VOISINE: Having relocated from one border to the other, I became fascinated by New Mexico’s landscape—a completely different imaginative space than Maine’s Canadian border. Southern New Mexico’s historical relationship to Mexico (prior to 1848, it was part of Mexico) produces a kind of splitting and friction, one with human, economic, and political consequences. I find myself writing into understanding, or in order to understand. Having grown up in a border community, I feel the similarities and differences acutely.

Since leaving home, having changed not only my location, but my culture and class, I am constantly aware of the places where I don’t belong by any kind of birthright—in spite of all the points of connection. How to write about a colonized space, one that doesn’t belong to you in any historical way—that became my poetic question once I moved to New Mexico. I have students at New Mexico State University whose families have lived in the area since before Spanish colonization. Who am I to write about this space, although it is my home now. I can get pretty picky about how people “from away” write about Maine, you know, which informs my reaction…

LEBLANC: The NM State News Center article (http://newscenter.nmsu.edu/Articles/view/7781) announcing your 2012 Fullbright at Ireland’s Queen’s University,  Seamus Haeney Centre for Poetry quotes you as saying, “There’s a lot of conflict historically in Belfast between people who supported British rule and those who didn’t.  It’s a border city of sorts and living on the border ourselves, it will be interesting to see how another artistic community deals with borders.”  The French in Canada and the US have had their own difficulties with Les Anglais, difficulties of which few Americans are aware.  On the other hand, the difficulties citizens on both sides of our border with Mexico have had is the stuff of daily news reports.   You have lived and studied in at least three border lands: Maine, New Mexico, and Ireland. Your poem, THE ALTAR BY GEORGE HERBERT, suggests you have also spent extended time in Mexico.  It seems to me there are many kinds of borders besides the geographical borders: political, gendered, class, racial, ethnic, etc.  How does the concept and reality of borders inform your writing?  What insights have you garnered about the similarities and differences about border issues?  How these issues are addressed in literature? How do your insights reveal themselves in your writing and other work?

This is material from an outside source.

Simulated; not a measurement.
{"formula": "ScIr2Si", "space_group": "Cmcm", "property": "relaxed structure and formation energy", "method": {"name": "r²SCAN", "program": "dft", "known_error": "On alloys and other crystals with few anions or none in our tests, it missed measured formation enthalpies by 0.05 eV per atom and volumes by 1.5% on average. Its competing phases and elements may have used any of our builds. Put on one zero, their energies agreed within 0.13 meV per atom in nine of ten, but about one magnetic run in fifty ended in another state."}, "notes": ["DFT took every step of the relaxation. No distortion of lower symmetry was looked for, except any that an order of spins or orbitals brings, so the crystal may be unstable against one.", "The values with spin–orbit coupling rest on a further run, with no atom moved. All the others leave it out.", "The hull is built from a list of measured and predicted phases of these elements, in the same method. Most of those were relaxed by a learned potential and then loosely by DFT, which in a few left the potential's cell as it was.", "In our tests the cohesive energies of 22 transition metals missed by 0.4 eV per atom on average, and a compound carries its elements' errors in proportion.", "The states at the Fermi level are averaged over about 0.1 eV.", "The formation energy is relative to hcp Sc (ferromagnetic in r²SCAN, unlike the real metal; the moments lower that metal by about 40 meV per Sc atom), fcc Ir and diamond Si.", "Our list of phases has no other structure of this formula, so none was compared."], "caution": "Some of these results are doubtful; see the notes after them.", "values": {"formation_energy_eV_per_atom": -0.931, "energy_above_hull_meV_per_atom": 123, "cohesive_energy_eV_per_atom": 6.67, "band_gap_eV": 0.0, "states_at_fermi_level_per_eV_per_atom": 0.64, "unenhanced_sommerfeld_coefficient_mJ_per_K2_per_mol_of_atoms": 1.52, "density_g_per_cm3": 12.44, "volume_Å3_per_atom": 15.27, "magnetic_order": "none", "formation_energy_with_spin_orbit_eV_per_atom": -0.924, "band_gap_with_spin_orbit_eV": 0.0, "states_at_fermi_level_with_spin_orbit_per_eV_per_atom": 0.62, "dimensions_of_bonding": 3, "is_polar": false, "nearest_neighbours_Å": {"Ir–Si": 2.43, "Sc–Si": 2.71}, "neighbours": {"Sc": "3 Si (1 at 2.71 and 2 at 2.80 Å), 10 Ir (4 at 2.85, 4 at 2.99 and 2 at 3.25 Å) and 4 Sc (2 at 3.62 and 2 at 3.69 Å)", "Ir": "3 Si (1 at 2.43 and 2 at 2.46 Å), 4 Ir (1 at 2.73, 1 at 2.81 and 2 at 2.90 Å) and 5 Sc (2 at 2.85, 2 at 2.99 and 1 at 3.25 Å)", "Si": "6 Ir (2 at 2.43 and 4 at 2.46 Å) and 3 Sc (1 at 2.71 and 2 at 2.80 Å)"}, "shortest_distances_of_other_pairs_Å": {"Si–Si": 3.69}, "lowest_mixture_of_other_formulas": [{"formula": "Sc3Ir7Si4", "space_group": "C2/m", "share_of_atoms": 0.875, "formation_energy_eV_per_atom": -1.044, "structure_is_by_analogy": true}, {"formula": "ScIr", "space_group": "Pm-3m", "share_of_atoms": 0.125, "formation_energy_eV_per_atom": -1.122, "structure_is_from": "the Materials Project"}], "energy_above_that_mixture_meV_per_atom": 123, "lower_form_from_a_second_start": {"space_group": "Cmcm", "cell": {"a": 3.041, "b": 10.843, "c": 7.272}, "sites": [["Sc", "4c", 0, 0.0292, 0.25], ["Ir", "8f", 0, 0.3648, 0.042], ["Si", "4c", 0, 0.7548, 0.25]]}}, "structure": {"cell": {"a": 3.688, "b": 9.632, "c": 6.879}, "sites": [["Sc", "4c", 0, 0.0578, 0.25], ["Ir", "8f", 0, 0.3618, 0.0456], ["Si", "4c", 0, 0.7765, 0.25]], "relaxed_in": "r²SCAN", "before_relaxation": {"source": "a calculated one from the Alexandria database", "space_group": "Cmcm", "cell": {"a": 3.694, "b": 9.68, "c": 6.952}, "sites": [["Sc", "4c", 0, 0.0573, 0.25], ["Ir", "8f", 0, 0.3626, 0.046], ["Si", "4c", 0, 0.7753, 0.25]]}}, "notes_on_the_results": {"notes": ["Started from a learned potential's guess instead, DFT relaxes the crystal into another form, with space group Cmcm and 14.99 Å³ per atom, which is 22 meV per atom lower, and which the energy above the hull doesn't count.", "Neighbours in that form: Sc has 8 Ir (4 at 2.79 and 4 at 2.85 Å), 3 Si (2 at 2.88 and 1 at 2.98 Å) and 2 Sc at 3.04 Å. Ir has 3 Si (2 at 2.45 and 1 at 2.49 Å), 4 Sc (2 at 2.79 and 2 at 2.85 Å) and 6 Ir at 2.98 to 3.04 Å. Si has 6 Ir (4 at 2.45 and 2 at 2.49 Å) and 3 Sc (2 at 2.88 and 1 at 2.98 Å). The shortest Si–Si distance is 3.04 Å.", "The other values and the later notes are of the crystal, and not of that form.", "No lower state came from starting with parallel or opposed spins."]}, "run_times": {"relaxation_and_ground_state": ["The learned potential PET-MAD, first guess at the structure, which DFT may not use (8 atoms): 14 s on 4 vCPUs (AMD EPYC).", "r²SCAN single point, 14 runs (8 atoms): from 10 s (288 k-points, light settings) to 34 s (300 k-points, spin-polarised, light settings) on 4 vCPUs (Intel Xeon), summing to 5.0 min.", "r²SCAN single point, 2 runs (16 atoms, 150 k-points, spin-polarised, light settings): 15 to 17 s each on 16 vCPUs (Intel Xeon).", "r²SCAN relaxation, 3 runs (8 atoms): from 12 s (320 k-points, 4 steps) to 23 s (750 k-points, 5 steps) on 16 vCPUs (Intel Xeon), summing to 53 s.", "r²SCAN relaxation (8 atoms, 120 k-points, 5 steps): 13 s on 4 vCPUs (Intel Xeon).", "r²SCAN single point with band energies (8 atoms, 384 k-points, bands at 295 k-points): 13 s on 16 vCPUs (Intel Xeon).", "r²SCAN single point with density of states (8 atoms, 144 k-points, 1,152-point k-mesh for the density of states): 37 s on 4 vCPUs (Intel Xeon).", "r²SCAN+SOC single point with density of states (8 atoms, 144 k-points, 1,152-point k-mesh for the density of states): 55 s on 16 vCPUs (Intel Xeon).", "Together these used 65 vCPU-minutes."]}}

VOISINE: Moving to New Mexico made me aware of how careful I must be when writing about place. Having come from an insular, very specific culture myself, I am sensitive about cultural appropriation. There’s a huge risk when we graft our own imported-from-elsewhere feelings and experiences onto the experiences of others—maybe it’s how we at first connect, but it’s not the deepest connection. My basic strategy is poetry as praxis, maintaining an active, open empathy through connections to my immediate community. Anybody who’s been to my house knows that often people call on us for all kinds of reasons. Being from small town Maine, related to just about everyone one way or another, I was well trained in the habit of connection, community, and helpfulness. The other parents at school, my neighbors on my street, the dog walkers in the park across from my house are necessary to my poetics. Maybe I make a small town out of wherever I live. This is as essential to writing for me as anything else.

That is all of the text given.